Mission Impossible: Fallout, the sixth film in Tom Cruise’s popular series (based on the over fifty-year-old TV show), has been #1 at the box office the last two weeks and may be again next week. There’s not a lot of church in the film, and the little that’s there has nothing to do with the star’s church of choice, Scientology. No clergy are featured in the film.
I’d wager most film goers wouldn’t recall that an important theme of the film is religion -- one scene takes place in one of the world’s most iconic sanctuaries. That’s fine. Reminding people of such things is one of the reasons Movie Churches is here.
The film begins, as these stories do, with a mission that IMF (Impossible MIssions Force, not the International Monetary Fund) leader, Ethan Hunt (Cruise) must decide whether to accept.
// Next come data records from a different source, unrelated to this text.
Simulation summary

crystal; space group; case; theory; average Mössbauer isomer shift (IS) referenced to InSb [mm/s]
V₃Sb₄; C2/m; 121Sb Mössbauer parameters; r²SCAN; 0.01
Ti₁₀Sb₇; P3̄1m; 121Sb Mössbauer parameters; r²SCAN; 1.83
Sb₄Te₃Se₃; Cm; 121Sb Mössbauer parameters; r2SCAN+rVV10; -6.67
VSb2Se4; C2/m; 121Sb Mössbauer spectrum; r2SCAN+rVV10; -5.93
Sr₃SbO₆; R3̄; 121Sb Mössbauer parameters; r²SCAN; 8.18
CrSb₂Se₄; C2/m; 121Sb Mössbauer parameters; r2SCAN+rVV10; -6.16
Ba₃Sc₂Sb₄; C2/m; 121Sb Mössbauer parameters; r2SCAN+rVV10; 1.01
La₈Sb₄AsTe₃; R3̄m; 121Sb Mössbauer parameters; r2SCAN+rVV10; 1.16
Sr₂IrPt₃Sb₄; P4̄m2; 121Sb Mössbauer parameters; r²SCAN; 0.83
Pd4SnSb3; Imm2; 121Sb Mössbauer spectrum; r²SCAN; -0.31
CrV3Sb2(PO4)6; P1; 121Sb Mössbauer spectrum; r²SCAN; -9.16
CrSb3(PO4)6; R3; 121Sb Mössbauer spectrum; r²SCAN; 10.06
Sb₃AsS₆; Cmc2₁; 121Sb Mössbauer parameters; r2SCAN+rVV10; -5.40
Sr₂Rh₃IrSb₄; P4̄m2; 121Sb Mössbauer parameters; r²SCAN; 1.60
Ca3Pd2Sb2; Pbcm; 121Sb Mössbauer spectrum; r²SCAN; 1.95
ScRuSb₂; P4/nmm; 121Sb Mössbauer parameters; r²SCAN; -0.26
BaCaCuSb2; Cmc21; 121Sb Mössbauer spectrum; r2SCAN+rVV10; 0.92
La₃Rh₄Sb₄; Immm; 121Sb Mössbauer parameters; r²SCAN; 1.76
Sr₂Ir₃CuSb₄; P4̄m2; 121Sb Mössbauer parameters; r²SCAN; 1.85
Y₄ZrSb₅; I4/m; 121Sb Mössbauer parameters; r2SCAN+rVV10; 1.50
La₄Sb₃Te; P2/c; 121Sb Mössbauer parameters; r2SCAN+rVV10; 1.13
Ca3Ag2Zn2Sb4; P-3m1; 121Sb Mössbauer spectrum; r2SCAN+rVV10; 1.50
Sc₆Sb₃As₂Se; C2/m; 121Sb Mössbauer parameters; r²SCAN; 1.34
Rb2Al2Sb3; C2/m; 121Sb Mössbauer spectrum; r2SCAN+rVV10; 0.33
LaCoSb₂; I4/mmm; 121Sb Mössbauer parameters; r²SCAN; 0.15
Sr₂Ir₃PdSb₄; P4̄m2; 121Sb Mössbauer parameters; r²SCAN; 1.85
Sb₈Se₃S₉; P1̄; 121Sb Mössbauer parameters; r2SCAN+rVV10; -6.14
Bi₂Sb₃; Cm; 121Sb Mössbauer parameters; r2SCAN+rVV10; -2.24
HfNbGe₂Sb₂; P4mm; 121Sb Mössbauer parameters; r²SCAN; 0.60
Ba2Sb4SiS10; P42/mbc; 121Sb Mössbauer spectrum; r2SCAN+rVV10; -5.31
Ba₂Sb₂Se₅; P2₁; 121Sb Mössbauer parameters; r2SCAN+rVV10; -3.91
La4Cu5Sb8; P4mm; 121Sb Mössbauer spectrum; r²SCAN; 0.21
Simulation summary

Compound, Symmetry, System, Theory, Remark, Result, experiment
CuGaSiSe4, I-4, -, HSE06, -, computed least direct gap 2.66 eV; computed band gap with spin-orbit coupling 2.57 eV; density 4.80 g/cm³; energy above competing phases 18 meV/atom, CuGaSiSe4 (tetragonal): density 4.71 g/cm³ (calculated from X-ray cell)
NiRh3Zn4, P4/mmm, -, r²SCAN, -, volume 13 Å³ per atom, -
Mg3ZnTe4, I-42m, -, DD-r2SCANH with spin-orbit coupling, -, excess of the least direct gap over the band gap by DD-r2SCANH 0.00 eV, -
BaCa(O2)2, P-1, -, evGW0 from r2SCAN, -, least direct gap by evGW0 6.15 eV, -
Sr3Ni4Cu2P6, Immm, -, r²SCAN, -, magnetic moment 0.0 μB per atom, -
Li5Fe3Ti2O10, P-1, -, r2SCAN+U, -, computed band gap 1.2 eV, -
CaAl2As2O7, R-3c, -, r²SCAN, -, shear modulus 34 GPa; Young's modulus 89 GPa, -
Ti3AlC4, Pm-3m, Ta at infinite dilution, r²SCAN, -, heat of solution of Ta -4.22 eV; heat of solution of Ta at saturation -2.30 eV; change of volume by one atom of Ta 2.9 Å³, -
L12 ScPt3, Pm-3m, (211) surface, PBEsol, -, surface energy 2.4 J/m², -
FeRh6In3 (100), P2_1/m, -, r²SCAN, -, surface energy 1.7 J/m², -
W2GaC (10-10), P6_3/mmc, -, r²SCAN, -, work function 4.2 eV, -
Hf4BN3 (100), Pm-3m, -, r²SCAN, -, adsorption energy of whole N2 in r2SCAN -0.38 eV, -
La2B4O9, P-1, -, "an estimate of Ce³⁺'s light (r2SCAN+U ΔSCF and a learned potential's force constants, scaled to measurement)", -, estimated energy of Ce³⁺'s 5d-4f emission 3.47 eV, -
AgMgInSe3, Cm, -, HSE06, -, computed least direct gap 1.25 eV; computed band gap with spin-orbit coupling 1.21 eV, -
Dy2O3, P-3m1, interstitial Fe, "r2SCAN, against HSE06's band edges", 4f levels left out, "defect's donor level, below the conduction-band bottom 1.22 eV; defect's deepest level, from the nearer band edge 2.52 eV", -
ordered Ga0.75Al0.25Sb, P-43m, -, HSE06, -, computed least direct gap 1.02 eV; computed band gap with spin-orbit coupling 0.79 eV, -
Ti2Ta2NbC5 (10-110), R3m, slab: large, RPBE, -, adsorption energy of H by RPBE -0.19 eV; adsorption energy of Cl by RPBE -1.23 eV; adsorption energy of H less that of Cl by RPBE 1.04 eV, -
V3O7(OH), P2_1/m, -, r2SCAN+rVV10, -, exfoliation energy 23.79 meV/Å², -
Ca16Al24Cr3WO64, I-4, -, HSE06, -, computed band gap 4.1 eV, -
Co3Pd2, I4/mmm, -, r²SCAN, -, largest atomic moment 2.13 μB; magnetisation 1.20 T; size of the spin polarisation at Fermi level 75 %; lead of parallel spins over the best other order 11 meV per magnetic atom, -
HeBa3In2O6, I4/mmm, -, r2SCAN+rVV10, -, bulk modulus 103 GPa, -
CrCu48Sn15, Fmm2, -, r²SCAN, the magnetic order is undecided, largest atomic moment 3.61 μB; magnetisation 0.00 T; size of the spin polarisation at Fermi level 0.00 %; lead of parallel spins over the best other order -4 meV per magnetic atom, -
Cd3(BO3)2 (011), P-1, -, r2SCAN+rVV10, -, surface energy 0.8 J/m², -
ZrO2, Pca21, Sb on Zr's site, "r2SCAN, against HSE06's band edges", -, "defect's acceptor level, above the valence-band top 3.20 eV; defect's deepest level, from the nearer band edge 2.29 eV; peak of the defect's emission 1.97 eV; defect's classical barrier to capture 1.01 eV", -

First-principles data

Calculations on KAlBiH [P3m1, no. 156] with TM yield a cell volume per atom of 25 Å³/atom. Calculations on Lu2AgC [R-3m] with AM05 yield a cell volume per atom of 19 Å³/atom. With PET-OMAD-S (machine-learned potential), we obtain for GeHfO3 [P21/m] a cell volume per atom of 13 Å³/atom. Calculations on Zn3AsBr3 [Pm, no. 6] with r2SCAN+D3(BJ) yield a cell volume per atom of 27 Å³/atom. Calculations on SrBi2O4 [C2/m] (-2% uniaxial strain along [001]) with rVV10 yield a cell volume per atom of 18 Å³/atom. Calculations on Mo8FeW [P-1, no. 2] with PBEsol (remark: not the ground state) yield a cell volume per atom of 15 Å³/atom. With r2SCAN, we obtain for Nb2CrMn [Fm-3m] (+2% uniaxial strain along [001]) a cell volume per atom of 15 Å³/atom. With OFR2, we obtain for PtAg3 [Pm-3m, no. 221] (P = 8 GPa) a cell volume per atom of 15 Å³/atom. With PBEsol, we obtain for FeAl [Imma] (at 2 GPa) a cell volume per atom of 12 Å³/atom. Experimentally, FeAl (Pm-3m) at ambient pressure has a volume of 12.32 Å³/atom (diffraction). With r2SCAN, we obtain for Ca2GaSbO6 [C2/m, no. 12] a cell volume per atom of 12 Å³/atom. Calculations on Cu2ZnSnS4 [P-42m] with MACE-MPA-0 (machine-learned potential) yield a cell volume per atom of 20 Å³/atom. Measurements on Cu2ZnSnS4 (I-4) find a volume of 20.02 Å³/atom (293 K, diffraction). Calculations on CaZnOS [P63mc] with PBEsol yield a cell volume per atom of 17 Å³/atom. Calculations on Sr4SbPBr2 [I-4m2, no. 119] with MS-B86bl yield a cell volume per atom of 36 Å³/atom. With r2SCAN, we obtain for GdSiO [C2/m] a cell volume per atom of 18 Å³/atom. With PBEsol+D3(BJ), we obtain for Al3GaSb2Bi2 [Fmm2, no. 42] a cell volume per atom of 29 Å³/atom. Calculations on Sc4O4I3Br [Cm] with r2SCAN+D3(BJ) yield a cell volume per atom of 22 Å³/atom.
Computed values

According to HSE06@PBE, a sheet of orthorhombic In<sub>2</sub>NCl (space group Pmn2<sub>1</sub>) (2 layers) has a conduction band minimum below the vacuum level of 4.49 eV. At the PBEsol level, an As<sub>Se</sub> center in orthorhombic ordered SnS<sub>1.5</sub>Se<sub>0.5</sub> (space group Ima2) (1 in 4) (remark: doubtful) shows a net magnetic moment of the simulation cell (spin only) of 0.332 Bohr magnetons and a maximum local spin moment of 0.079 Bohr magnetons.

formula & space group & case & method & remark & result & lab value \\
\hline
Ru2 Sr1 Te5 & No. 2 & - & r²SCAN & - & magnetic moment per atom 0.0 Bohr magnetons per atom & - \\
Ga1 La1 O2 & No. 4 & spin polarization neglected & r²SCAN & - & calculated E$_{gap}$ 0.0 eV & - \\
NaBi & P4/mmm & (210) surface & r2SCAN+rVV10 & - & E$_{vac}$ − E$_{F}$ 3.5 eV & - \\
Ca1 F6 Zn2 & No. 162 & - & r²SCAN & - & mass density 4.06 g/cm³; E$_{hull}$ (compound itself excluded from the hull) 17 meV atom⁻¹; cohesive energy (E$_{coh}$) 4.27 eV/atom & - \\
Nb1 Ni3 Se5 & No. 8 & - & r2SCAN+rVV10 & the magnetic order is undecided & maximum atomic magnetic moment μ$_{max}$ 0.79 μ_B; saturation magnetic polarisation J$_{s}$ 0.00 T; absolute spin polarisation at the Fermi level 0.00 %; energy gain of the FM state over the most stable alternative spin configuration -1 meV per magnetic atom & - \\
As1 F1 Zr1 & No. 62 & - & r2SCAN+rVV10 & - & magnetic moment per atom 0.0 Bohr magnetons per atom & - \\
Mn3Ni24AlGe4 & Pm-3m & - & r²SCAN & - & mass density 8.85 g/cm³; cohesive energy (E$_{coh}$) 4.62 eV/atom; density of states at the Fermi level 0.591 per eV per atom & - \\
CrP & Pnma & - & r²SCAN & - & shear modulus of elasticity 93 GPa; elastic modulus (E) 205 GPa & - \\
ZnW2O5 & Pbca & - & r²SCAN & - & calculated E$_{gap}$ 0.0 eV & - \\
Fe2 Ge1(001) slab & No. 57 & - & r2SCAN+rVV10 & perhaps lowered by a distortion & specific surface energy 1.5 J/m² & - \\
Mg1 O16 Ti3 V9 & No. 166 & - & r2SCAN+U, by a search for non-collinear orders & - & total magnetization from a noncollinear calculation 0.00 μB per formula unit & - \\
B2 Y3 & No. 47 & - & r²SCAN & - & volume per atom 21 Å³/atom & - \\
Al2 Ir1 Mn1(103) slab & No. 123 & - & r²SCAN & - & E$_{vac}$ − E$_{F}$ 4.2 eV & - \\
S & R-3 & - & r2SCAN+D4 & - & bulk modulus B$_{0}$ 15 GPa & S (amorphous, glassy): bulk modulus 7.9 GPa (273 K) \\
SrHI & P4/nmm & - & r²SCAN & - & bulk modulus B$_{0}$ 16 GPa & - \\
Co2P-type MnFeP & - & - & r²SCAN & - & magnetic moment per atom 1.3 Bohr magnetons per atom & - \\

DFT results

Compound & Case & Method & Remark & Result \\
\hline
interstitial O near the interface of amorphous Al2O3 on amorphous InGaZnO4 & 0.8 Å into the amorphous InGaZnO4 from interface 1, bonded to 1 O at charge +2, bonded to 1 Al + 1 Ga + 1 Zn at charge -2 & hybrid DFT (HSE06) & one site in one model; a metastable level; the glass itself may hold the carrier; includes a wider rearrangement of the stack; the defect moves or rebonds away from this site; not converged with the cell's size; this method missed its lab check & thermodynamic transition level ε(0/-1) relative to the valence band maximum of amorphous InGaZnO₄ 2.00 eV; (0/-1) charge transition level below the CBM of amorphous InGaZnO₄ 0.62 eV; thermodynamic transition level ε(0/-1) relative to the valence band maximum of amorphous Al₂O₃ 1.61 eV; (0/-1) charge transition level below the CBM of amorphous Al₂O₃ 3.83 eV; thermodynamic transition level ε(-1/-2) relative to the valence band maximum of amorphous InGaZnO₄ 0.70 eV; (-1/-2) charge transition level below the CBM of amorphous InGaZnO₄ 1.92 eV \\
near-interfacial O_i defect in an a-SiO₂/a-InGaZnO₄ stack & 0.4 Å into the amorphous InGaZnO4 from interface 2, bonded to 1 O + 1 Si at charge +1, bonded to 1 Si + 1 Zn at charge -2 & hybrid DFT (HSE06) & one site in one model; the glass itself may hold the carrier; the defect moves or rebonds away from this site; this method missed its lab check & thermodynamic transition level ε(+1/0) relative to the valence band maximum of amorphous InGaZnO₄ 0.74 eV; (+1/0) charge transition level below the CBM of amorphous InGaZnO₄ 1.88 eV; thermodynamic transition level ε(+1/0) relative to the valence band maximum of amorphous SiO₂ 1.90 eV; (+1/0) charge transition level below the CBM of amorphous SiO₂ 5.57 eV \\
DFT results

## pristine α-Al2O3(0001), surface Al atom (bonded to 6 O; 0.6 Å below the adsorbate-free surface's top heavy atom) beside intact adsorbed AlEt3, θ = 0.73 nm⁻²
PBEsol ΔSCF on r2SCAN+rVV10 geometries results
remark: its lab check passed, but had no case like this; at best metastable, as a reacted form is lower
Al 2p3/2 BE shift from the substrate signal: 0.03 eV

## clean (10-10) surface of AlN, surface Al atom (bonded to 3 N, and to Cl of the adsorbate; level with the adsorbate-free surface's top heavy atom) beside reacted SiH2Cl2 (split into ClH2Si (on Al and N) and Cl (on Al)), θ = 1.08 nm⁻²
r2SCAN ΔSCF on r2SCAN+rVV10 geometries results
remark: its lab check passed, but had no case like this; other products may be lower
Al 2p3/2 BE shift from the substrate signal: 1.26 eV
Al 2p3/2 CLS in the initial-state approximation, relative to the substrate peak: 1.08 eV
final-state term of ΔE_B(Al 2p3/2) relative to the substrate peak: 0.18 eV

## pristine Cu(111), Al atom (bonded to 3 F, and to Cu of the surface) of intact adsorbed AlF3, θ = 1.14 nm⁻²
RPBE ΔSCF on r2SCAN+rVV10 geometries results
remark: not checked against measurements
shift in Al 2p3/2 core ionisation energy (binding energy plus adsorbate-free surface work function) relative to aluminum attached to 3 F in AlF3 gas: -5.28 eV

## pristine Ru(0001), Al atom (in C2H6Al; bonded to 2 C, and to 3 Ru of the surface) of the adsorbed product of the step AlMe3 → AlMe2* + Me*, θ = 0.99 nm⁻²
r2SCAN ΔSCF on r2SCAN+rVV10 geometries results
remark: not checked against measurements; the product may have lower forms
core-level Al 2p3/2 binding-energy shift (relative to Al bonded to 3 C in gaseous AlMe3, after adding the adsorbate-free surface's work function): -1.82 eV
initial-state part of the Al 2p3/2 shift (relative to Al bonded to 3 C in gaseous AlMe3, after adding the adsorbate-free surface's work function): 1.45 eV
final-state (screening) part of the Al 2p3/2 shift (relative to Al bonded to 3 C in gaseous AlMe3, after adding the adsorbate-free surface's work function): -3.27 eV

{"compound": "Ba3GeAlSn2", "space_group": "Imm2", "system": "-3% [100] uniaxial strain", "method": "DFT-HSE06", "volume [Å³/atom]": 34}
{"compound": "ScIn3O6", "space_group": "R-3", "system": "cell parameters taken from Y3ScO6", "method": "DFT-PBEsol", "hole mass (harmonic mean over directions) [m_e]": 2.200, "shear modulus (Hill average) [GPa]": 52.19, "Young's modulus (Hill average) [GPa]": 135.2, "elastic constant C11 [GPa]": 190.3, "elastic constant C12 [GPa]": 80.55}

First-principles data

zincblende HgSe [F4̄3m]
functional: DFT-r2SCAN
Hill shear modulus: 13.61 GPa
aggregate Young's modulus Y (VRH): 37.43 GPa
C11: 59.46 GPa
C12: 45.38 GPa
C44: 21.11 GPa
ν_VRH: 0.375
measured: shear modulus = 14.8 GPa (isotropic average of measured elastic constants), C11 = 62.2 GPa (zinc blende, 292 K, ultrasound), C12 = 51.05 GPa (0 K, 10 MHz ultrasonic pulse-echo), C44 = 22 GPa (at 300 K, by pulse-echo sound-velocity measurements), Poisson's ratio = 0.361 (isotropic average of measured elastic constants)

Sr₂RuSnO₆ [C2/m]
functional: MACE-MPA-0 (machine-learned potential)
Hill shear modulus: 46.67 GPa
aggregate Young's modulus Y (VRH): 126.1 GPa
ν_VRH: 0.351
longitudinal wave velocity of the polycrystalline aggregate: 5.749 km s⁻¹
polycrystalline shear wave velocity: 2.756 km s⁻¹
Debye temperature from elastic wave velocities: 389.7 K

compound  symmetry  theory  remark  result
Sc2GeSi2  P4/mbm  r²SCAN+rVV10  doubtful  near-Fermi-level density of states (DOS, window half-width ≈ 0.2 eV) 0.392 states/eV per atom
Ru3Ir  P-6m2  r²SCAN  -  near-Fermi-level density of states (DOS, window half-width ≈ 0.2 eV) 0.738 states/eV per atom; average band velocity magnitude at E_F 6.256 10⁵ m/s; Drude plasma energy ħω_p averaged over directions 8.049 eV; ab-plane unscreened plasma frequency 8.418 eV; c-axis Drude plasma frequency 7.253 eV; ρ_0λ averaged over transport directions 5.312 10⁻¹⁶ Ω m²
Computed values

Compound & Symmetry & Functional & Magnetic moment per atom [μ_B/atom] \\
\hline
orthorhombic ZrCuKTeSe$_{2}$ & Pnma & r²SCAN & 0.00 \\
hexagonal PbTaZr$_{2}$LuC$_{3}$ & P$\bar{6}$m2 & r²SCAN & 0.00 \\
tetragonal Re$_{2}$Mo$_{3}$Ba$_{3}$Tl$_{2}$O$_{20}$ & I4$_{1}$/a & r²SCAN & 0.00 \\
rhombohedral Re$_{2}$B$_{3}$ & R$\bar{3}$m & r²SCAN & 0.00 \\
tetragonal Mo$_{4}$KO$_{8}$ & I4/m & r2SCAN+U+rVV10 & 0.69 \\
delafossite ScCuO$_{2}$ & R$\bar{3}$m & r²SCAN & 0.00 \\
MgSiSeS2 & Cmc21 & rev-vdW-DF2 & 0.00 \\
Al17O21N3 & P1 & r²SCAN & 0.00 \\
rhombohedral WTeO$_{6}$ & R$\bar{3}$ & r2SCAN+U+rVV10 & 0.00 \\
orthorhombic InCd$_{2}$LiSe$_{2}$S$_{2}$ & Pmc2$_{1}$ & r2SCAN+rVV10 & 0.00 \\
cubic Bi$_{4}$Ag$_{3}$O$_{12}$ & Im$\bar{3}$ & r²SCAN & 0.00 \\
hexagonal In$_{2}$Sc$_{6}$N$_{5}$ & P6$_{3}$/mmc & r2SCAN+rVV10 & 0.00 \\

As often is the case, he’s asked to stop a terrorist plot. The terrorist is described as an anti-religious zealot whose first targets are the Vatican, Jerusalem, and Mecca; the gang of terrorists call themselves “the Apostles.” Not much is made of this motive as the film goes on, as the terrorist seems to become more fixated on a personal vendetta against Ethan Hunt.
I wondered what the filmmakers thought of the terrorists’ cause. Is being “anti-religious” like this terrorist a bad thing? Is his cause just, but his methods are bad? The film never really wrestles with issue.
|A thanksgiving service at St Paul's Cathedral|
One of the selling points of these films, like Bond films before them, is the opportunity to see some of the world’s most beautiful sights. St. Paul’s is certainly a gorgeous edifice, and it’s a cute little scene, if not at all realistic. I know, it’s shocking there would be something in these films that doesn’t achieve perfect verisimilitude, but here it is: in one of England’s great national landmarks, no one has given a thought to security.
In the wake of church shootings in the United States, most congregations have paid some attention to plans in case of a shooter scenario. Surely, in one of the most famous churches in the world, the leadership has given this some thought, and their plan would not be to have everyone sit quietly, looking polite but perplexed when a group of threatening men enter the building and go to the altar. Even aside from security plans, surely the military officers in the congregation would instinctively take action.
The film is a great summer action ride, with marvelous stunts and set pieces. As for the church in the film, until the cinematic St. Paul’s improves its security, the best we can give it is Two Steeples.